From late '06 to early '07, the chief goal for a weary industry was not to find the decisive "format killer" for the other, but some universal dual-format player or disk to say "A plague on both your houses" and let buyers buy whatever danged movies they wanted to.  
Warner thought they had the angle on this--While hardware company LG promoted their new dual-format "Multiplayer", Warner pursued R&D on the idea of a "Total Hi-Def hybrid disk", with dual layers of HDDVD and Blu-ray.  Unfortunately, this turned out to be an impossible idea (as HDDVD was a matter of coding, but Blu had finer-etched disk grooves), and long searches for such a disk never panned out.  But until they got one--and could corner the market with their own profitable patent on the Peace Treaty that would end the war--Toshiba's increasing defections and losses in the industry was still a necessary evil to hold onto.

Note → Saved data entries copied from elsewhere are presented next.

First-principles data

Q: What does DFT (PBEsol) give for ScInGa2O6 (scandium indium gallium oxide) (R3) (remark: without LO-TO splitting)?
A: The highest phonon wavenumber at q = 0 (without LO–TO splitting) is 633 cm⁻¹.

Q: What does PET-MAD-S 1.6 (machine-learned potential) give for HfTiW2Mo2 (Imm2) (remark: without LO-TO splitting)?
A: The highest phonon wavenumber at q = 0 (without LO–TO splitting) is 327 cm⁻¹.

Q: What does rigid-ion Morse (force field) give for ZrTiO4 (zirconium titanium oxide) (I-4m2) (uniaxially strained by -1.5% along [001]) (remark: without LO-TO splitting)?
A: The highest phonon wavenumber at q = 0 (without LO–TO splitting) is 936 cm⁻¹.
When unstrained ZrTiO4 (alloy, Pbcn) is measured, the highest zone-centre phonon is 799 cm⁻¹ (Raman spectroscopy).

Q: What does DFT (PBEsol) give for ZnSnN2 (zinc tin nitride) (R3m) (remark: without LO-TO splitting)?
A: The highest phonon wavenumber at q = 0 (without LO–TO splitting) is 622 cm⁻¹.

Task: estimate the PET-OMAD-S+D3(BJ) (machine-learned potential) result for CuAu-ordered InGaSb2 (P-4m2) ((001)-plane biaxial strain: +1%) (remark: without LO-TO splitting).
Answer: highest phonon wavenumber at q = 0 (without LO–TO splitting) 208 cm⁻¹

Task: estimate the SevenNet-0 (machine-learned potential) result for Ca2PbH6 (calcium lead hydride) (P-3m1) (remark: without LO-TO splitting).
Answer: highest phonon wavenumber at q = 0 (without LO–TO splitting) 979 cm⁻¹

Task: estimate the PBE+D3(BJ) result for trigonal Te (P3_121) ((11-20)-plane biaxial strain: +0.75%) (remark: without LO-TO splitting).
Answer: highest phonon wavenumber at q = 0 (without LO–TO splitting) 126 cm⁻¹
As measured, unstrained Te (crystalline tellurium, P3121) has a highest zone-centre phonon of 142 cm⁻¹ (Raman scattering).

Task: estimate the MACE-MPA-0 (machine-learned potential) result for ZrWN2 (zirconium tungsten nitride) (P-3m1) (remark: without LO-TO splitting).
Answer: highest phonon wavenumber at q = 0 (without LO–TO splitting) 450 cm⁻¹

Q: What does DFT (PBEsol) give for lonsdaleite Ge (uniaxially strained by +2.4% along [11-20]) (remark: without LO-TO splitting)?
A: The highest phonon wavenumber at q = 0 (without LO–TO splitting) is 283 cm⁻¹.
As measured, unstrained Ge (4-layer polytype, P63/mmc) has a highest zone-centre phonon of 299 cm⁻¹ (powder, Raman).

Task: estimate the bond-order (force field) result for Cd2SeTe (P3m1) (at 4 GPa) (remark: without LO-TO splitting).
Answer: highest phonon wavenumber at q = 0 (without LO–TO splitting) 241 cm⁻¹

Q: What does PET-OMat-S (machine-learned potential) give for fluorite-type PtSn2 (remark: without LO-TO splitting)?
A: The highest phonon wavenumber at q = 0 (without LO–TO splitting) is 129 cm⁻¹.

Q: What does r2SCAN meta-GGA give for Cd3Se2Te (Cmc21) (-2.4% uniaxial strain along [100]) (remark: without LO-TO splitting)?
A: The highest phonon wavenumber at q = 0 (without LO–TO splitting) is 186 cm⁻¹.

Task: estimate the DFT (PBEsol) result for Nb2CN (P-3m1) (ε_biax = +2% in the (0001) plane, all other strains zero) (remark: without LO-TO splitting).
Answer: highest phonon wavenumber at q = 0 (without LO–TO splitting) 696 cm⁻¹

Q: What does DFT (PBE) give for Zn2STe (P-4m2) (remark: without LO-TO splitting)?
A: The highest phonon wavenumber at q = 0 (without LO–TO splitting) is 248 cm⁻¹.

Task: estimate the DFT-LDA result for RuSi2 (ruthenium silicide) (Fm-3m) (at the lattice parameters of NiSi2) (remark: without LO-TO splitting).
Answer: highest phonon wavenumber at q = 0 (without LO–TO splitting) 373 cm⁻¹

Task: estimate the EAM (force field) result for FeCu (R-3m) (remark: without LO-TO splitting).
Answer: highest phonon wavenumber at q = 0 (without LO–TO splitting) 267 cm⁻¹

Q: What does PET-OMAD-S (machine-learned potential) give for a sheet of SnSSe (on the lattice of WSSe) (remark: without LO-TO splitting)?
A: The highest phonon wavenumber at q = 0 (without LO–TO splitting) is 345 cm⁻¹.

Q: What does r2SCAN meta-GGA give for MoSn2 intermetallic (P6_222) ((0001)-plane biaxial strain: +1.6%) (remark: without LO-TO splitting)?
A: The highest phonon wavenumber at q = 0 (without LO–TO splitting) is 209 cm⁻¹.

Task: estimate the r2SCAN meta-GGA result for Al2PAs (P3m1) ((0001)-plane biaxial strain: +2%) (remark: without LO-TO splitting).
Answer: highest phonon wavenumber at q = 0 (without LO–TO splitting) 462 cm⁻¹

Q: What does PET-OMat-S (machine-learned potential) give for In (I41/amd) (remark: without LO-TO splitting)?
A: The highest phonon wavenumber at q = 0 (without LO–TO splitting) is 105 cm⁻¹.

Task: estimate the DFT (PBEsol) result for SnSiO4 (Cmmm) ((001)-plane biaxial strain: -1.5%) (remark: without LO-TO splitting).
Answer: highest phonon wavenumber at q = 0 (without LO–TO splitting) 858 cm⁻¹

Task: estimate the DFT (PBEsol) result for NiHg4 intermetallic (Im-3m) (at 3 GPa) (remark: without LO-TO splitting).
Answer: highest phonon wavenumber at q = 0 (without LO–TO splitting) 240 cm⁻¹

Task: estimate the DFT-LDA result for BaSrNb2O6 (barium strontium niobium oxide) (R-3m) (at the lattice parameters of BaSrTi2O6) (remark: without LO-TO splitting).
Answer: highest phonon wavenumber at q = 0 (without LO–TO splitting) 900 cm⁻¹

Task: estimate the DFT (PBEsol) result for wurtzite ZnS (P6_3mc) ((0001)-plane biaxial strain: -0.8%) (remark: without LO-TO splitting).
Answer: highest phonon wavenumber at q = 0 (without LO–TO splitting) 340 cm⁻¹
In experiments on unstrained ZnS (F-43m), the highest zone-centre phonon is 276.9 cm⁻¹ (inelastic neutron scattering at room temperature).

The Hybrid disk never came, and no Hybrid disk meant that HDDVD had literally outlived its usefulness to Warner:  The Las Vegas CES shows for the past '06 and '07 had become highly anticipated battlegrounds for who would drop the Big Bombshell news about one format or the other throwing in the towel.  Warner knew if they dropped their big news at the presentation on Jan. 8, '08, the shock headlines would unfairly overshadow all the other technical presentations at the show, so they decided to do the more reasonable thing--On Jan. 4, 2008, four days before the CES, the studio announced it was abandoning its HDDVD support and going Blu-ray.
Toshiba, who had been hoping that Batman and Lord of the Rings would sell HDDVD, was understandably a bit upset--HDDVD supporters' first suspicious reaction was that, since everyone knew studios changing loyalties always happened because of bribes (and how did we get that idea?), Warner must have clearly taken Paramount-like blood-money from those Sony weasels, but given HDDVD's steady decline by the end of '07, it was a weak alibi at best, and looked even more like the rages of a sore loser.
Analysts went into CES '08 knowing for established fact that HDDVD was a dead format walking, and for Media VP Jodi Sally, that unplanned '08 Toshiba presentation was not a happy one, but certainly a brave and stubborn one:

For Toshiba, Warner's defection was more than just seeing the shift in the balance of studio content, it was being jilted at the altar:  The company's last sole defense against an industry increasingly demanding they get off the stage was telling the industry that they were still in the game for so long as Warner was their faithful, powerful friend to the end.  
And when Warner dropped Toshiba for their own convenience--raising some real speculation of just how "loyal" they had been all along--it delivered the very clear, unmistakable message of "This IS the end."  By the end of the day, the national press was actively speculating on a date for HDDVD's demise, and on February 28, Toshiba finally announced they were folding the format, outside of a few conciliatory cleanups like refunds and hardware conversion.  
The War was over, and the obvious Times Square VE-Day nurse-smooch metaphors were all over most home theater news sites.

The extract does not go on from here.